Type MirroredStrategy
Namespace tensorflow.contrib.distribute
Parent Strategy
Interfaces IMirroredStrategy
Mirrors vars to distribute across multiple devices and machines. *** contrib version *** This strategy uses one replica per device and sync replication for its
multi-GPU version. When `cluster_spec` is given by the `configure` method., it turns into the
mulit-worker version that works on multiple workers with in-graph replication.
Note: `configure` will be called by higher-level APIs if running in
distributed environment. There are several important concepts for distributed TensorFlow, e.g.
`client`, `job`, `task`, `cluster`, `in-graph replication` and
`synchronous training` and they have already been defined in the
[TensorFlow's documentation](https://www.tensorflow.org/deploy/distributed).

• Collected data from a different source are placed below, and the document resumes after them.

formula & symmetry & system & theory & calculated direct gap Eg,dir [eV] & experimental value \\
\hline
ScGaIn3N5 & R3m & at the lattice parameters of In3GaAlN5 & SCAN & 0.689 & - \\
NaAuClI & Pmm2 & - & PBE0@PBE & 2.921 & - \\
zincblende AlP & F-43m & +2.4% (110) biaxial strain & rSCAN & 3.292 & unstrained AlP (F-43m): smallest direct gap = 3.62 eV \\
SnSb2O6 & R3 & +0.5% uniaxial strain along [11-20] & HSE06@PBE & 3.094 & - \\
TaBiBa2O6 & Amm2 & at the lattice parameters of Pb2BiTaO6 & DFT-LDA & 1.252 & TaBiBa2O6 (R-3): band gap = 3.2 eV (film, 40 nm, optical absorption) \\
Zn4S2SeTe & P3m1 & - & r2SCAN meta-GGA & 0.879 & - \\
La3BePS4 & P-43m & -1% (001) biaxial strain & GGA-PBEsol & 1.417 & - \\
MoWS4 & P-3m1 & - & HSE06 hybrid DFT & 1.951 & Mo0.5W0.5S2 (alloy, 2H, P63/mmc): smallest direct gap = 1.94 eV (80 K, reflectance spectroscopy) \\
Computed values

formula	symmetry	case	method	remark	result
Nb2MnPd9	P4/mmm	neutral Nb-on-Pd antisite (site 4 of 4), 24-atom cell	r2SCAN	-	density of states within about 0.4 eV of the Fermi level 0.519 states/eV per atom; spin polarisation near the Fermi level 8.53 %; net spin moment of the cell 9.214 μB; largest spin moment on one atom 4.309 μB
Nb3Au2	I4/mmm	-	vdW-DF3-opt1	-	density of states within about 0.4 eV of the Fermi level 0.673 states/eV per atom
SrAuAs(110)	No. 109	4.6 Å film	HSE03	-	computed band gap 0.3 eV
K2Pb2Ge2O7	P-3	(10-10) surface, 15.0 Å film	MACE-MPA-0 (machine-learned potential)	-	surface energy 0.5 J/m2
AlB2	No. 191	point defect Au_Al, 1 in 24	r2SCAN	-	density of states within about 0.4 eV of the Fermi level 0.130 states/eV per atom
InSbTe3	Pnma	sheet, 1 layer	HISS	-	computed smallest direct gap 1.651 eV; hole mass (harmonic mean over directions) 0.339 m_e
Ca3CdO2S2	No. 25	-	r2SCAN	doubtful	hole mass (harmonic mean over directions) 0.750 m_e
Ti2TaNbC4(110)	No. 99	11.0 Å film	HSE06	-	work function 3.7 eV
Ga8As7Sb	No. 156	point defect Al_Ga (site 8 of 8), 4.17% Al	HSE06	doubtful: differences from other cells or methods may come from unequal k-meshes, smearings or other settings	computed widest gap near the Fermi level 0.487 eV; computed gap between filled and empty levels 0.487 eV
PdCo2Ta4Se12	-	2D sheet	LDA	-	largest spin moment on one atom 0.000 μB
Pt9Zn2Sn	No. 123	point defect Cu_Pt (site 1 of 4), 1 in 18	r2SCAN	-	lattice constant a 3.950 Å; lattice constant c 11.66 Å; mean distance from the doped site to its 12 nearest neighbours 2.795 Å; change in volume per atom -0.807 %
HfTi3C2N2	R3m	(11-20) surface, 7.7 Å film	HSE06	-	work function 3.3 eV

Calculated properties

ZrTaCu2 in P4mm by r2SCAN => average DOS within approximately ±0.4 eV of the Fermi level 0.833 states/eV per atom
trigonal V₄HfS₅Se₅ in #156 by PBE+D3(BJ) (remark: doubtful) => average DOS within approximately ±0.4 eV of the Fermi level 0.600 states/eV per atom, spin polarisation in the vicinity of the Fermi level 33.91 %
hexagonal Pb₃Pd₈Si in #187, under 4 GPa pressure by LDA => average DOS within approximately ±0.4 eV of the Fermi level 0.464 states/eV per atom
monoclinic NiCoO₂ in #10, biaxial ε∥ = +1.6%, (100) plane by PBE (remark: doubtful) => average DOS within approximately ±0.4 eV of the Fermi level 0.854 states/eV per atom
hexagonal Th₅Sb₃ in #193, under 8 GPa pressure by AM05 => average DOS within approximately ±0.4 eV of the Fermi level 1.047 states/eV per atom
spinel magnesium ferrite by AM05 (remark: not the ground state) => average DOS within approximately ±0.4 eV of the Fermi level 0.647 states/eV per atom, spin polarisation in the vicinity of the Fermi level -1.80 %, largest atomic spin magnetic moment 3.876 μ_B; vs expt.: ordered moment 2.48 μB (spinel, for Fe, Fe3+ on octahedral B site, 14 mol% Mg on A sites, neutron diffraction)
monoclinic AlP₂N₃ in #12 by rev-vdW-DF2 (remark: doubtful) => average DOS within approximately ±0.4 eV of the Fermi level 0.161 states/eV per atom
orthorhombic CrWNb₂N₄ in #25 by optB88-vdW => average DOS within approximately ±0.4 eV of the Fermi level 0.378 states/eV per atom, spin polarisation in the vicinity of the Fermi level 26.74 %, largest atomic spin magnetic moment 1.133 μ_B
polydymite (trinickel tetrasulfide) by WC => average DOS within approximately ±0.4 eV of the Fermi level 0.626 states/eV per atom
monoclinic Ta₂N₂PCl in #7, under biaxial strain of +2% in the (010) plane, other dimensions fixed by PBE => average DOS within approximately ±0.4 eV of the Fermi level 0.277 states/eV per atom, total energy per atom referenced to zero strain 10.69 meV atom⁻¹, direction-averaged in-plane stress σip (positive for tension) 5.761 GPa
trigonal W₃NbS₂Se₆ in #156, biaxial ε∥ = +3.6%, (0001) plane by r2SCAN+D3(BJ) => average DOS within approximately ±0.4 eV of the Fermi level 0.217 states/eV per atom, total energy per atom referenced to zero strain 38.28 meV atom⁻¹, direction-averaged in-plane stress σip (positive for tension) 7.977 GPa
orthorhombic IrTaSi in #62 by PBEsol => average DOS within approximately ±0.4 eV of the Fermi level 0.316 states/eV per atom
ScNbB2 in Pmc21 by PBEsol => average DOS within approximately ±0.4 eV of the Fermi level 0.527 states/eV per atom
orthorhombic NiMnP in #62 by LDA => average DOS within approximately ±0.4 eV of the Fermi level 0.695 states/eV per atom, spin polarisation in the vicinity of the Fermi level -41.42 %, largest atomic spin magnetic moment 1.719 μ_B
monoclinic Al₈Cu₃Rh in #5, biaxial ε∥ = -1.2%, (001) plane by optB88-vdW => average DOS within approximately ±0.4 eV of the Fermi level 0.352 states/eV per atom
trigonal In₃NAsSb in #156, under 1.5 GPa pressure by PBEsol => average DOS within approximately ±0.4 eV of the Fermi level 0.153 states/eV per atom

The distribution strategy inherits these concepts as well and in addition to
that we also clarify several more concepts: * **In-graph replication**: the `client` creates a single
tf.Graph
that
specifies tasks for devices on all workers. The `client` then creates a
client session which will talk to the `master` service of a `worker`. Then
the `master` will partition the graph and distribute the work to all
participating workers.
* **Worker**: A `worker` is a TensorFlow `task` that usually maps to one
physical machine. We will have multiple `worker`s with different `task`
index. They all do similar things except for one worker checkpointing model
variables, writing summaries, etc. in addition to its ordinary work. The multi-worker version of this class maps one replica to one device on a
worker. It mirrors all model variables on all replicas. For example, if you
have two `worker`s and each `worker` has 4 GPUs, it will create 8 copies of
the model variables on these 8 GPUs. Then like in MirroredStrategy, each
replica performs their computation with their own copy of variables unless in
cross-replica model where variable or tensor reduction happens.